Aristotle and Christian doctrine in The New York Times
Sunday, July 3, 2011
Whenever “the crisis of the West” is referred to, I prick up my ears. My idea of the crisis of the West does not seem to be shared by most of the commentators and analysts that I read (I am probably not reading the right things), so it was electrifying to come across this in The New York Times Book Review today:
…the West is the civilization constituted at its core by the coming together of
classical philosophy and biblical revelation. The vitality of Western
civilization results from the interplay of these alternative principles, though
each contains within itself what claims to be exclusive and irrefutable
authority. Symbolic of this authority are Athens and Jerusalem.

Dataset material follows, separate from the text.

1. Cr5S8(31-2) slab [No. 12]: r2SCAN meta-GGA specific surface energy 0.70 J/m^2
2. RhTiAs(210) slab [No. 62]: r2SCAN meta-GGA specific surface energy 1.43 J/m^2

In “The Second
World War,” [Winston] Churchill remarks that everything valuable in modern life
and thought is an inheritance from these ancient cities. The debunking both of
Socratic skepticism (“the unexamined life is not worth living”) and of biblical
faith (“Fear of the Lord is the beginning of wisdom”) has led to the crisis of
the West, a chaos of moral relativism and philosophic nihilism in which every
lifestyle, no matter how corrupt or degenerate, can be said to be as good as any
other.
Hooray, hooray, and hooray for Henry V. Jaffa who wrote those lines. It’s a review of a new translation of Aristotle’s Nicomachean Ethics. I have already ordered my copy. I read Aristotle in college, but not since. I have thrown around Tertullian’s line “What has Jerusalem to do with Athens?” all my adult life, but of late I have begun to realize–and indeed have written–that Western civilization is built upon this double foundation, just as Jaffa describes it. In this sense, though I remain a triple-convicted Reformed Protestant, I see anew the greatness of Catholic theology and Thomas Aquinas’ Aristotelianism in particular.